### [Task details]
Could you print the full listing below, keeping each line identical?

### [Data provided]

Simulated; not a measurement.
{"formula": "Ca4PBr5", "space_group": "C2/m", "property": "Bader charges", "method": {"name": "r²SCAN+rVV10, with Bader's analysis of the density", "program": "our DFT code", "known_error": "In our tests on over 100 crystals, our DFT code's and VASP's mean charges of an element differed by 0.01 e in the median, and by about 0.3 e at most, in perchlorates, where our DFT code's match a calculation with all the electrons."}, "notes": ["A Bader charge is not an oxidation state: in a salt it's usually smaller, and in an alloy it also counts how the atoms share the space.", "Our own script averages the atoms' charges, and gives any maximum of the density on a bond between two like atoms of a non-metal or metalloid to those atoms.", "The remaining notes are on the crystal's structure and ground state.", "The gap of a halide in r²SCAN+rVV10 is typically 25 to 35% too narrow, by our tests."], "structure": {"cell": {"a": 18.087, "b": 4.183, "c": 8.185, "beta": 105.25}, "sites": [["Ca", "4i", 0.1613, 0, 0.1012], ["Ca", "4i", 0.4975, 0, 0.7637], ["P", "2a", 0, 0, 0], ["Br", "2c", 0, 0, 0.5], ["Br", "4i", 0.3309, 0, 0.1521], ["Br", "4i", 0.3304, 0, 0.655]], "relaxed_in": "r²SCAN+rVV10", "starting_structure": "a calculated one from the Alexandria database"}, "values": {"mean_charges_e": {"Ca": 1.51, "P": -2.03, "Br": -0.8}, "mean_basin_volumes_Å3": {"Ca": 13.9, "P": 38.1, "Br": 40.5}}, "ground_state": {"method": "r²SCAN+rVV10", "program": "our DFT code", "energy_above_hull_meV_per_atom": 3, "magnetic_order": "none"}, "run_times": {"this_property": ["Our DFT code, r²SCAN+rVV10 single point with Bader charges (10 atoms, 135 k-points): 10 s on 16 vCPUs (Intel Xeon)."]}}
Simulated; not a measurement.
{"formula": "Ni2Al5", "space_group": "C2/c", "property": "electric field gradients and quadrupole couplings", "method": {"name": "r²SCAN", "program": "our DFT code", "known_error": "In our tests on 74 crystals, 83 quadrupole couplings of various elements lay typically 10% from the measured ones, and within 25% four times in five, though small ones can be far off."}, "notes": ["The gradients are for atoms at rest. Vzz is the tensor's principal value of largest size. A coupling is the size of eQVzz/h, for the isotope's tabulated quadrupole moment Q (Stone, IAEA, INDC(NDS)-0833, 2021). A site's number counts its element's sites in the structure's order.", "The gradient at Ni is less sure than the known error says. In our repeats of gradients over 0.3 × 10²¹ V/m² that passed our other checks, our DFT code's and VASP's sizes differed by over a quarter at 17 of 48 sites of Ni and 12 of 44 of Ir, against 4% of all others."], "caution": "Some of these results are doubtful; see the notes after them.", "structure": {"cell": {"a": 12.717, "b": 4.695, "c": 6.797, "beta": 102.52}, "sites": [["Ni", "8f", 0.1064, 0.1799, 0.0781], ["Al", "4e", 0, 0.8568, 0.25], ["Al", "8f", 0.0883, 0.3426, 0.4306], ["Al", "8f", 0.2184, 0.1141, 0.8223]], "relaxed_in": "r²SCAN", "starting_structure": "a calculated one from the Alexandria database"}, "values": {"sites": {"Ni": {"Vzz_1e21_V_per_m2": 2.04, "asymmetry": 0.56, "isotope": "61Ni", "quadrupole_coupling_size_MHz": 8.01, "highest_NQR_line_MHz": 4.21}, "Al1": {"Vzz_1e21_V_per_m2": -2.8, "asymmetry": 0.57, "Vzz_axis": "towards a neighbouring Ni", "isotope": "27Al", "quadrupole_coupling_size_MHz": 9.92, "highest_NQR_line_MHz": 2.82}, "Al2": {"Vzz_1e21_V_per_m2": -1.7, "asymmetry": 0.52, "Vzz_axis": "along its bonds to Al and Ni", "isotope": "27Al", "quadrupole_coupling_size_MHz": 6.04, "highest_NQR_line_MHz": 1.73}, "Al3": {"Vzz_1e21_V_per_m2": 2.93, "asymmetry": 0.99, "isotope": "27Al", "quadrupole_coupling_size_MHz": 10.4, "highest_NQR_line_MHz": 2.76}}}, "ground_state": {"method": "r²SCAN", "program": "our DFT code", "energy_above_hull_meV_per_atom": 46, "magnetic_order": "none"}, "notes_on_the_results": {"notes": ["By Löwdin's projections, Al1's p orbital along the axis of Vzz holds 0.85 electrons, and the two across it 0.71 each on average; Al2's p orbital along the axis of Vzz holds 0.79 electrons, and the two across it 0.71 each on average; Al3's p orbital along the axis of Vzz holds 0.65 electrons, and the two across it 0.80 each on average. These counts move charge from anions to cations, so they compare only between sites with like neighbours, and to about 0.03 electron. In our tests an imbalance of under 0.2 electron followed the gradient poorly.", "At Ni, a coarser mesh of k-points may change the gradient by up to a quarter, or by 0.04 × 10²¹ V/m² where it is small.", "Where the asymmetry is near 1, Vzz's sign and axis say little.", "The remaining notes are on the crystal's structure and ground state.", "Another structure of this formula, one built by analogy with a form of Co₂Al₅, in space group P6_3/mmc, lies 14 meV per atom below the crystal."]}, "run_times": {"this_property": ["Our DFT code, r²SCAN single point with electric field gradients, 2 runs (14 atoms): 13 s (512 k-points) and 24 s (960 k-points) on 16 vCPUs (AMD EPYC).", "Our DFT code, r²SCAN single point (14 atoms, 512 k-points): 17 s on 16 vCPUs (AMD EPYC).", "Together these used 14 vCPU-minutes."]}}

### [Written reply]
Simulated; not a measurement.
{"formula": "Ca4PBr5", "space_group": "C2/m", "property": "Bader charges", "method": {"name": "r²SCAN+rVV10, with Bader's analysis of the density", "program": "our DFT code", "known_error": "In our tests on over 100 crystals, our DFT code's and VASP's mean charges of an element differed by 0.01 e in the median, and by about 0.3 e at most, in perchlorates, where our DFT code's match a calculation with all the electrons."}, "notes": ["A Bader charge is not an oxidation state: in a salt it's usually smaller, and in an alloy it also counts how the atoms share the space.", "Our own script averages the atoms' charges, and gives any maximum of the density on a bond between two like atoms of a non-metal or metalloid to those atoms.", "The remaining notes are on the crystal's structure and ground state.", "The gap of a halide in r²SCAN+rVV10 is typically 25 to 35% too narrow, by our tests."], "structure": {"cell": {"a": 18.087, "b": 4.183, "c": 8.185, "beta": 105.25}, "sites": [["Ca", "4i", 0.1613, 0, 0.1012], ["Ca", "4i", 0.4975, 0, 0.7637], ["P", "2a", 0, 0, 0], ["Br", "2c", 0, 0, 0.5], ["Br", "4i", 0.3309, 0, 0.1521], ["Br", "4i", 0.3304, 0, 0.655]], "relaxed_in": "r²SCAN+rVV10", "starting_structure": "a calculated one from the Alexandria database"}, "values": {"mean_charges_e": {"Ca": 1.51, "P": -2.03, "Br": -0.8}, "mean_basin_volumes_Å3": {"Ca": 13.9, "P": 38.1, "Br": 40.5}}, "ground_state": {"method": "r²SCAN+rVV10", "program": "our DFT code", "energy_above_hull_meV_per_atom": 3, "magnetic_order": "none"}, "run_times": {"this_property": ["Our DFT code, r²SCAN+rVV10 single point with Bader charges (10 atoms, 135 k-points): 10 s on 16 vCPUs (Intel Xeon)."]}}
Simulated; not a measurement.
{"formula": "Ni2Al5", "space_group": "C2/c", "property": "electric field gradients and quadrupole couplings", "method": {"name": "r²SCAN", "program": "our DFT code", "known_error": "In our tests on 74 crystals, 83 quadrupole couplings of various elements lay typically 10% from the measured ones, and within 25% four times in five, though small ones can be far off."}, "notes": ["The gradients are for atoms at rest. Vzz is the tensor's principal value of largest size. A coupling is the size of eQVzz/h, for the isotope's tabulated quadrupole moment Q (Stone, IAEA, INDC(NDS)-0833, 2021). A site's number counts its element's sites in the structure's order.", "The gradient at Ni is less sure than the known error says. In our repeats of gradients over 0.3 × 10²¹ V/m² that passed our other checks, our DFT code's and VASP's sizes differed by over a quarter at 17 of 48 sites of Ni and 12 of 44 of Ir, against 4% of all others."], "caution": "Some of these results are doubtful; see the notes after them.", "structure": {"cell": {"a": 12.717, "b": 4.695, "c": 6.797, "beta": 102.52}, "sites": [["Ni", "8f", 0.1064, 0.1799, 0.0781], ["Al", "4e", 0, 0.8568, 0.25], ["Al", "8f", 0.0883, 0.3426, 0.4306], ["Al", "8f", 0.2184, 0.1141, 0.8223]], "relaxed_in": "r²SCAN", "starting_structure": "a calculated one from the Alexandria database"}, "values": {"sites": {"Ni": {"Vzz_1e21_V_per_m2": 2.04, "asymmetry": 0.56, "isotope": "61Ni", "quadrupole_coupling_size_MHz": 8.01, "highest_NQR_line_MHz": 4.21}, "Al1": {"Vzz_1e21_V_per_m2": -2.8, "asymmetry": 0.57, "Vzz_axis": "towards a neighbouring Ni", "isotope": "27Al", "quadrupole_coupling_size_MHz": 9.92, "highest_NQR_line_MHz": 2.82}, "Al2": {"Vzz_1e21_V_per_m2": -1.7, "asymmetry": 0.52, "Vzz_axis": "along its bonds to Al and Ni", "isotope": "27Al", "quadrupole_coupling_size_MHz": 6.04, "highest_NQR_line_MHz": 1.73}, "Al3": {"Vzz_1e21_V_per_m2": 2.93, "asymmetry": 0.99, "isotope": "27Al", "quadrupole_coupling_size_MHz": 10.4, "highest_NQR_line_MHz": 2.76}}}, "ground_state": {"method": "r²SCAN", "program": "our DFT code", "energy_above_hull_meV_per_atom": 46, "magnetic_order": "none"}, "notes_on_the_results": {"notes": ["By Löwdin's projections, Al1's p orbital along the axis of Vzz holds 0.85 electrons, and the two across it 0.71 each on average; Al2's p orbital along the axis of Vzz holds 0.79 electrons, and the two across it 0.71 each on average; Al3's p orbital along the axis of Vzz holds 0.65 electrons, and the two across it 0.80 each on average. These counts move charge from anions to cations, so they compare only between sites with like neighbours, and to about 0.03 electron. In our tests an imbalance of under 0.2 electron followed the gradient poorly.", "At Ni, a coarser mesh of k-points may change the gradient by up to a quarter, or by 0.04 × 10²¹ V/m² where it is small.", "Where the asymmetry is near 1, Vzz's sign and axis say little.", "The remaining notes are on the crystal's structure and ground state.", "Another structure of this formula, one built by analogy with a form of Co₂Al₅, in space group P6_3/mmc, lies 14 meV per atom below the crystal."]}, "run_times": {"this_property": ["Our DFT code, r²SCAN single point with electric field gradients, 2 runs (14 atoms): 13 s (512 k-points) and 24 s (960 k-points) on 16 vCPUs (AMD EPYC).", "Our DFT code, r²SCAN single point (14 atoms, 512 k-points): 17 s on 16 vCPUs (AMD EPYC).", "Together these used 14 vCPU-minutes."]}}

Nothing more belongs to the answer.